*Required action*: State the number of lines in the listing that contain "self". No further words are expected.

*Raw data*:
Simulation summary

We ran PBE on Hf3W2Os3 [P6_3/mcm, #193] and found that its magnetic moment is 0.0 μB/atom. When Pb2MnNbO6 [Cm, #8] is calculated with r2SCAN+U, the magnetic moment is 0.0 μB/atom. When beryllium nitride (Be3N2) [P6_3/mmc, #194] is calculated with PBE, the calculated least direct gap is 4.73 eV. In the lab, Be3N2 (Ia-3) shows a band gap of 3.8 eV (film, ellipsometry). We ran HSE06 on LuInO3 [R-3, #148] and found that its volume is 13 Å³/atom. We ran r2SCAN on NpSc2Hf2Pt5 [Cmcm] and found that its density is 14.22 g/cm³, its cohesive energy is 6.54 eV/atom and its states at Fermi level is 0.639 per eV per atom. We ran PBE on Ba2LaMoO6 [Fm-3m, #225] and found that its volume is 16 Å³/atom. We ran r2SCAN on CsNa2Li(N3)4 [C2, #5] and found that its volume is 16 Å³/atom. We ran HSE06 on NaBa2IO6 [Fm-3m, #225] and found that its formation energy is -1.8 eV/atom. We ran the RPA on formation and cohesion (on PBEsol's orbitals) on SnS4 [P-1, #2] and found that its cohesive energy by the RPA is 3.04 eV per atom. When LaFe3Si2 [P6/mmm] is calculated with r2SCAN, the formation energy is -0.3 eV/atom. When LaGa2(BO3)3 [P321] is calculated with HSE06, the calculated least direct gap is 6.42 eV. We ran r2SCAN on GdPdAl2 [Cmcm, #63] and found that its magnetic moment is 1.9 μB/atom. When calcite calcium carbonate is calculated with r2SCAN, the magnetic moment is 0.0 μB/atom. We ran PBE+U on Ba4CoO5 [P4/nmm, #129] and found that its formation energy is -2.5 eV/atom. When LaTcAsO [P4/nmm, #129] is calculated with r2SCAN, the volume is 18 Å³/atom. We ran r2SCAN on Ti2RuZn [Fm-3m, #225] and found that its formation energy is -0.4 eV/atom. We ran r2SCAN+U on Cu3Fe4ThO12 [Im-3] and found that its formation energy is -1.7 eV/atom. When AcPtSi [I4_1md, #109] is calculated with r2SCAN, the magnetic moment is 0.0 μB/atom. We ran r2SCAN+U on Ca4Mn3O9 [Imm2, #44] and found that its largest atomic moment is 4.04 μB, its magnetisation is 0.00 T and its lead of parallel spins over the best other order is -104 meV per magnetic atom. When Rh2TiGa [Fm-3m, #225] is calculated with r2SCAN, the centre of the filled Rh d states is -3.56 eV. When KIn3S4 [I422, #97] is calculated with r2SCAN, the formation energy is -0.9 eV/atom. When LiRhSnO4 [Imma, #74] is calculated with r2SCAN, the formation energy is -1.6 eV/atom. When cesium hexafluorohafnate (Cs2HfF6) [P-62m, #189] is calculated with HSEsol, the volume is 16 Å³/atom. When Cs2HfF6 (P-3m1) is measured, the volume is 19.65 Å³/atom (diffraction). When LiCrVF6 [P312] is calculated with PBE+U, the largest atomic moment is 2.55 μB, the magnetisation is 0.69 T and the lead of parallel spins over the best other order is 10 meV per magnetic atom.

==

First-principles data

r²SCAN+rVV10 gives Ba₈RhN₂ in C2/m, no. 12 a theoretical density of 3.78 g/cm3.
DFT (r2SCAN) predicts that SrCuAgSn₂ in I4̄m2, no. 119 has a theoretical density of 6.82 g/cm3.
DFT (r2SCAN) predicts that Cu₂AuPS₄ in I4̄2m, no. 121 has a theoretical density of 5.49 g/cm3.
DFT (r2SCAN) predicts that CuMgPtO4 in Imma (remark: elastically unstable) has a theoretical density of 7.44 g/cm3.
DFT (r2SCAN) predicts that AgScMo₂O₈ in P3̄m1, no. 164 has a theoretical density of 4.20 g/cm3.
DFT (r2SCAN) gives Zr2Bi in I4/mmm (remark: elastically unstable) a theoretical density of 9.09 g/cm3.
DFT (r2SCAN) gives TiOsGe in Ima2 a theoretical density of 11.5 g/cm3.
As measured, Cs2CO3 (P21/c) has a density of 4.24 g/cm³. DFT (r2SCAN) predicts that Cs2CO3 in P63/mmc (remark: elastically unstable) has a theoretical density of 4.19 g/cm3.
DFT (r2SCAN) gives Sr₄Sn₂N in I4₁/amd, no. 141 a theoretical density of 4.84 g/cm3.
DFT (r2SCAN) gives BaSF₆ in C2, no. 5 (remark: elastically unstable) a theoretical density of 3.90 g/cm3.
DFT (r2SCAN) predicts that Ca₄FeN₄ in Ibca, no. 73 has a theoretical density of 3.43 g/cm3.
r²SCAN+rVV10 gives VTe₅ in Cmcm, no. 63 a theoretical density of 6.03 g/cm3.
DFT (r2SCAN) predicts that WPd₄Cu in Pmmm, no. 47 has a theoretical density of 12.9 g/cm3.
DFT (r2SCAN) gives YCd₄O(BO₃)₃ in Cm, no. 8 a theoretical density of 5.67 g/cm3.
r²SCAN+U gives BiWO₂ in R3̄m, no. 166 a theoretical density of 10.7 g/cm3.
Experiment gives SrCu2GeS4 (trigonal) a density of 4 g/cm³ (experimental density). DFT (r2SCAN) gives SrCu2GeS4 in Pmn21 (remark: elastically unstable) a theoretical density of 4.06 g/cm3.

---

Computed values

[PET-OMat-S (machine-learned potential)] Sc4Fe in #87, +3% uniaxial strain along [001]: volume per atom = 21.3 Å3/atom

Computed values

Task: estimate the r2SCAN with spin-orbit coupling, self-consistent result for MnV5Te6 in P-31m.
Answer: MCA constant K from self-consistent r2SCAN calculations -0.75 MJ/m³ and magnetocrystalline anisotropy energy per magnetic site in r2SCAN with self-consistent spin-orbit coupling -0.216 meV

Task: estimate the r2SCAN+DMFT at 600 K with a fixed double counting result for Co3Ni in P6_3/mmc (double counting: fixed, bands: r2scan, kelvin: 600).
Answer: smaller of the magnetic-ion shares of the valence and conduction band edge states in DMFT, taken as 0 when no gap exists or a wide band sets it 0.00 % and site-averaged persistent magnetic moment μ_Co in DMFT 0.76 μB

*Task output*: 2